Ubuntu¶
Python venv Installation¶
Ubuntu 20.04 includes fairly recent geospatial packages, so it is much more practical to create “native” Python virtual environments for running Datacube. One no longer needs to rely on conda.
Required Software¶
Many Python modules are now shipped with pre-compiled binaries, but some still
require compilation during installation. Library for parsing YAML documents
(libyaml-dev
), and library for to talking to PostgreSQL database (libpq-dev
) are
such examples.
apt-get install -y \
build-essential \
python3-dev \
python3-pip \
python3-venv \
libyaml-dev \
libpq-dev
Datacube uses rasterio
, shapely
and pyproj
geospatial libraries.
Those can be installed in binary form, however it is possible that binary
versions of those libraries are incompatible with each other as they might ship
slightly different versions of GDAL
or other libraries. It is safest to
compile those libraries during installation instead. For that we need to install
geospatial and netcdf libraries and tools. Include fortran, chances are some
numeric lib will need it.
apt-get install -y \
libproj-dev \
proj-bin \
libgdal-dev \
libgeos-dev \
libgeos++-dev \
libudunits2-dev \
libnetcdf-dev \
libhdf4-alt-dev \
libhdf5-serial-dev \
gfortran
Optional packages (useful utilities, docs)
apt-get install postgresql-doc libhdf5-doc netcdf-doc libgdal-doc
apt-get install hdf5-tools netcdf-bin gdal-bin pgadmin3
Creating Python Virtual Environment¶
This example uses virtual environment, installation into system python is not
recommended. First we create a new virtual environment called odc
and update
some foundational packages.
python3 -m venv odc
./odc/bin/python3 -m pip install -U pip setuptools
./odc/bin/python3 -m pip install -U wheel 'setuptools_scm[toml]' cython
Install datacube
, making sure that important dependencies are compiled
locally to ensure binary compatibility. Version 3 of pyproj
requires more
recent version of PROJ
C library than what is available in Ubuntu
repositories, so we limit pyproj
to 2.x.x series.
./odc/bin/python3 -m pip install -U \
'pyproj==2.*' \
'datacube[all]' \
--no-binary=rasterio,pyproj,shapely,fiona,psycopg2,netCDF4,h5py
I you omit --no-binary=...
flag you will get pre-compiled version of
geospatial libs. Installation will be quicker, but Python environment will be
somewhat larger due to duplicate copies of some C libraries. More importantly
you might get random segfaults if rasterio
and pyproj
include
incompatible binary dependencies.
Run some basic checks:
./odc/bin/datacube --help
./odc/bin/rio --help
Datacube no longer depends on GDAL Python bindings, but if your code needs them, they can be easily installed like so
./odc/bin/python -m pip install GDAL==$(gdal-config --version)

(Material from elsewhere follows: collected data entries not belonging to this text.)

formula  space group  method  N(E) within ~0.2 eV of E$_{F}$ [states/eV per atom]
CoP  Pnma  DFT (PBE)  0.518
trigonal ruthenium cobalt platinum silicide RuCoPtSi$_{6}$  P3m1  DFT (PBE)  0.361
rev-vdW-DF2 gives FeBN2 (P-6m2) an a-axis length of 2.822 Å, a unit-cell edge length c of 6.191 Å, a theoretical density of 3.681 g cm⁻³ and a nearest-neighbor distance averaged over all atoms of 1.630 Å. PBE gives ZnCdTe2 (P3m1) an a-axis length of 4.510 Å, a unit-cell edge length c of 29.85 Å, a theoretical density of 5.470 g cm⁻³, a nearest-neighbor distance averaged over all atoms of 2.749 Å, a shortest Zn–neighbor distance in the first coordination shell of 2.680 Å and a maximum first-shell Zn–neighbour separation r_max of 2.736 Å. PBE predicts that Sr2TiSnO6 (I4/m) (under 2 GPa) has an a-axis length of 5.629 Å, a unit-cell edge length c of 8.089 Å, a theoretical density of 5.673 g cm⁻³, a nearest-neighbor distance averaged over all atoms of 2.108 Å, a shortest Ti–neighbor distance in the first coordination shell of 1.969 Å and a maximum first-shell Ti–neighbour separation r_max of 1.972 Å. PBE gives w-BN (P63mc) (-2.25% biaxial strain in the (0001) plane) an a-axis length of 2.496 Å, a unit-cell edge length c of 4.233 Å, a theoretical density of 3.609 g cm⁻³, a nearest-neighbor distance averaged over all atoms of 1.537 Å, a shortest B–neighbor distance in the first coordination shell of 1.537 Å and a maximum first-shell B–neighbour separation r_max of 1.582 Å. Experiment gives unstrained BN (wurtzite, P63mc) a = 2.55 Å (300 K) and a density of 3.48 g/cm³ (300 K).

Computed values

Compound, Symmetry, Case, Functional, Remark, Result
germanium-I, -, "Co interstitial, in its lowest form at each charge", HSE06, -, "change in formation energy at a hydrostatic volume change of -1.5% (charge +1, Fermi level at the valence band top) 56 meV; change in formation energy at a hydrostatic volume change of +1.5% (charge +1, Fermi level at the valence band top) -52 meV; change in formation energy at -2% biaxial strain in the (001) plane (charge +1, Fermi level at the valence band top) 197 meV; change in formation energy at +2% biaxial strain in the (001) plane (charge +1, Fermi level at the valence band top) 86 meV; change in formation energy at -1% strain under uniaxial stress along [110] (charge +1, Fermi level at the valence band top) 91 meV; change in formation energy at +1% strain under uniaxial stress along [110] (charge +1, Fermi level at the valence band top) 21 meV"
B20 CoSi, P213, Sn on Co's site, PBEsol, not checked against measurements, change in formation energy at a hydrostatic volume change of -1.5% 346 meV; change in formation energy at a hydrostatic volume change of +1.5% -334 meV; change in formation energy at -2% biaxial strain in the (001) plane 566 meV; change in formation energy at +2% biaxial strain in the (001) plane -534 meV; change in formation energy at -1% strain under uniaxial stress along [100] 100 meV; change in formation energy at +1% strain under uniaxial stress along [100] -98 meV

Simulation summary

* Al2Ir2Fe2CrTi (P-4m2, tetragonal): SevenNet-l3i5 (machine-learned potential) (remark: not the ground state; without LO-TO splitting) highest phonon wavenumber at q = 0 (without LO–TO splitting) 332 cm^-1
* cubic perovskite FeBaO3: LDA+U calculated bandgap 0.00 eV
* Mo4Ti5 (P-3m1, trigonal): DFT (PBEsol) cell volume per atom 15.6 Å³ per atom
* MnK2F4 (Fmmm, orthorhombic): DFT (PBEsol) (remark: doubtful) calculated bandgap 1.99 eV
* BiScO3 (C2/m, monoclinic): WC cell volume per atom 14.2 Å³ per atom [measured: BiScO3 (C2): volume = 13.73 Å³/atom (diffraction)]
* γ-Li3PO4, (010) plane strained biaxially by +2%: DFT (PBEsol) (remark: without LO-TO splitting) highest phonon wavenumber at q = 0 (without LO–TO splitting) 1114 cm^-1 [measured: unstrained Li3PO4 (Pnma): highest zone-centre phonon = 1153 cm⁻¹ (powder, infrared absorption)]
* Ba4SnGe3O12 (P1): vdW-DF2 calculated bandgap 2.98 eV
* AlSnBa2 (R3m, rhombohedral): PET-OMat-S (machine-learned potential) elastic tensor component C11 41.07 GPa, elastic tensor component C12 10.31 GPa, elastic tensor component C13 3.75 GPa, elastic tensor component C33 -45.60 GPa, elastic tensor component C44 -16.47 GPa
the reaction Rh(EtCp)(chd)* + O* → Rh(chd)* + cyclo[C(CH2CH3)(O)CHCHCHCH]* on Rh(111) (chd: 1,3-cyclohexadiene) was studied in harmonic transition-state theory on rev-vdW-DF2 (remark: this method missed its lab check on barriers; the path may rise further; a lower path, on which other bonds change too, may exist; only an estimate, as no saddle converged), where its log₁₀(k1/s⁻¹), forward step, per site with θ = 1 for each adsorbed reactant, T = 200 °C equals 4.1, its log₁₀(k1/s⁻¹), forward step, per site with θ = 1 for each adsorbed reactant, T = 300 °C equals 5.5, its log₁₀(k1/s⁻¹), forward step, per site with θ = 1 for each adsorbed reactant, T = 400 °C equals 6.5 and its common logarithm of the rate constant of the back reaction in s⁻¹ per site, at 300 °C and unit coverages equals -3.0.
the reaction Al(EtCp)(CH3)* → Al(EtCp)* + CH3* on Al/Co-terminated CoAl(110) was studied in harmonic transition-state theory on r2SCAN+rVV10//rev-vdW-DF2 (remark: the same calculation in rev-vdW-DF2 missed its lab check on barriers; a much lower path may exist; the slab's lower magnetic state isn't used), where its log10 of the forward rate coefficient in s⁻¹ at 200 °C equals -4.5, its log10 of the forward rate coefficient in s⁻¹ at 300 °C equals -1.7, its log10 of the forward rate coefficient in s⁻¹ at 400 °C equals 0.2 and its common logarithm of the rate constant of the back reaction in s⁻¹ per site, at 300 °C and unit coverages equals -0.2.
Within harmonic transition-state theory on optB88-vdW//rev-vdW-DF2, the C54-TiSi2(111) surface step SiH2Cl2(a) → SiH2Cl(a) + Cl(a) (Si-terminated, 3.7 N(CH3)2/nm² preadsorbed) (surface cell area 1.36 nm²) (remark: the same calculation in rev-vdW-DF2 missed its lab check on clean surfaces' barriers; an adsorbed state may be short-lived; it may split as it lands; the layer rearranges into a higher form than its reference, and a lower one may exist) is found to have a log10 of the forward rate coefficient in s⁻¹ at 200 °C of 0.6, a log10 of the forward rate coefficient in s⁻¹ at 300 °C of 2.5 and a log10 of the forward rate coefficient in s⁻¹ at 400 °C of 3.8.
the TaN(10-11) surface reaction Ta(NH3)F3* → Ta(NH3)F2* + F* (ε phase, N-terminated slab) was studied in harmonic transition-state theory on RPBE//rev-vdW-DF2 (remark: the barrier may be too low, as DFT didn't follow the whole path), where its log10 of the forward rate coefficient in s⁻¹ at 200 °C equals 13.0, its log10 of the forward rate coefficient in s⁻¹ at 300 °C equals 13.1, its log10 of the forward rate coefficient in s⁻¹ at 400 °C equals 13.1 and its common logarithm of the rate constant of the back reaction in s⁻¹ per site, at 300 °C and unit coverages equals 5.4.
VRh [Pm-3m]
functional: HSE
density of electronic states g(E) within roughly 0.2 eV on either side of the Fermi level: 0.536 states/eV per atom
near-EF spin polarization: 75.77 %
highest spin magnetic moment among all atomic sites: 1.800 Bohr magnetons

Ag2HfI6 [R-3]
functional: PET-OMat-S+D3(BJ) (machine-learned potential)
Hill shear modulus: 7.94 GPa
Young's modulus E in the Hill approximation: 20.80 GPa
C11: 34.65 GPa
C12: 18.27 GPa
C13: 9.76 GPa
C33: 24.40 GPa

ordered Cd0.5Mg0.5S0.5Te0.5 [Pmm2]
functional: HSE
calculated energy band gap: 1.92 eV

YRu2SiP [I4mm]
functional: TM
enthalpy of formation: -1.08 eV/atom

Computed values

Calculations on UNCl (P4/nmm) with MS1 yield a largest atomic spin magnetic moment of 1.973 Bohr magnetons.

Calculations on a (0 0 1)-oriented Rb2VSe5 surface (C2) (4.9 Å film) with HISS (remark: not the ground state) yield a largest atomic spin magnetic moment of 1.225 Bohr magnetons.

Calculations on OsCl4 (Cmmm) with rVV10 yield a largest atomic spin magnetic moment of 1.135 Bohr magnetons.

With PBEsol, we obtain for a (11-20) film of RbRuF6 (about 8 Å thick, with Br for the outermost F) a largest atomic spin magnetic moment of 1.575 Bohr magnetons.

Calculations on a (1 0 0)-oriented Fe3PtNi3 surface (I4mm) (5.1 Å film) with PBEsol yield a largest atomic spin magnetic moment of 2.893 Bohr magnetons.

Calculations on Ra2YOsO6 (I4/mmm) with r2SCAN (remark: not the ground state) yield a largest atomic spin magnetic moment of 1.611 Bohr magnetons.

With HSE06, we obtain for P substituting for N in Ba3NiN2O (P4/mmm) (1 in 8) (remark: doubtful) a largest atomic spin magnetic moment of 1.205 Bohr magnetons.

With EV93, we obtain for Mg3VO4 (Cmmm) a largest atomic spin magnetic moment of 2.494 Bohr magnetons.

Computed values

Compound, Space group, Theory, Atomic volume [Å3/atom]
ordered MoS1.5Se0.5, P1, r²SCAN+D3(BJ), 18.5
Sr6Rh2Ag, P-31m, SevenNet-0 (machine-learned potential), 40.1
NaBa2Sr2Ta3O12, Fmmm, r²SCAN+rVV10, 13.7
BaAg2SiS2Te2, C2, DFT-PBEsol, 26.0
{"formula": "coincidence interface of Ru(0001) with Ti-terminated TiN(111)", "case": "domain-matched at 16:13 surface unit cells, 13.9° twist, TiN carrying strains of 0.3% and 0.3%", "xc": "r2SCAN meta-GGA", "remark": "an idealized interface", "shortest Ru-N distance across the interface [Å]": 3.45, "shortest Ru-Ti distance across the interface [Å]": 2.41}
DFT results

Q: What does DFT-HSE06 give for AlNbO4 (Pnc2)?
A: The cell volume per atom is 10.0 A^3/atom.

Task: estimate the r2SCAN+D4 result for Mg2C (Fm-3m) (+1.5% biaxial strain in the (001) plane).
Answer: cell volume per atom 13.6 A^3/atom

Calculated properties

F-43m GaAs(110)/Pm-3m TlCl(110) heterojunction
functional: r2SCAN+rVV10 with HSE06 band edges
valence band offset of GaAs with respect to TlCl: 2.22 eV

It is important to install exactly the right version of python bindings, it must
match the version of the system GDAL, hence GDAL==$(gdal-config --version)
.
Miniconda¶
Datacube is also available via conda-forge
channel for installation in a
Conda environment. So if you prefer or need to use Conda rather than system
Python, follow instructions below:
Download and install Miniconda using the following instructions https://docs.conda.io/projects/conda/en/latest/user-guide/install/linux.html
Open your favourite terminal to execute the following commands.
Add the conda-forge channel
conda config --add channels conda-forge
The conda-forge channel provides multitude of community maintained packages. Find out more about it here https://conda-forge.org/
Create a virtual environment in conda
conda create --name cubeenv python=3.6 datacube
Activate the virtual environment
source activate cubeenv
Find out more about managing virtual environments here https://conda.io/docs/using/envs.html
Install other packages
conda install jupyter matplotlib scipy
Find out more about managing packages here https://conda.io/docs/using/pkgs.html
Datacube is now installed and can be used in a terminal by activating the cubeenv environment.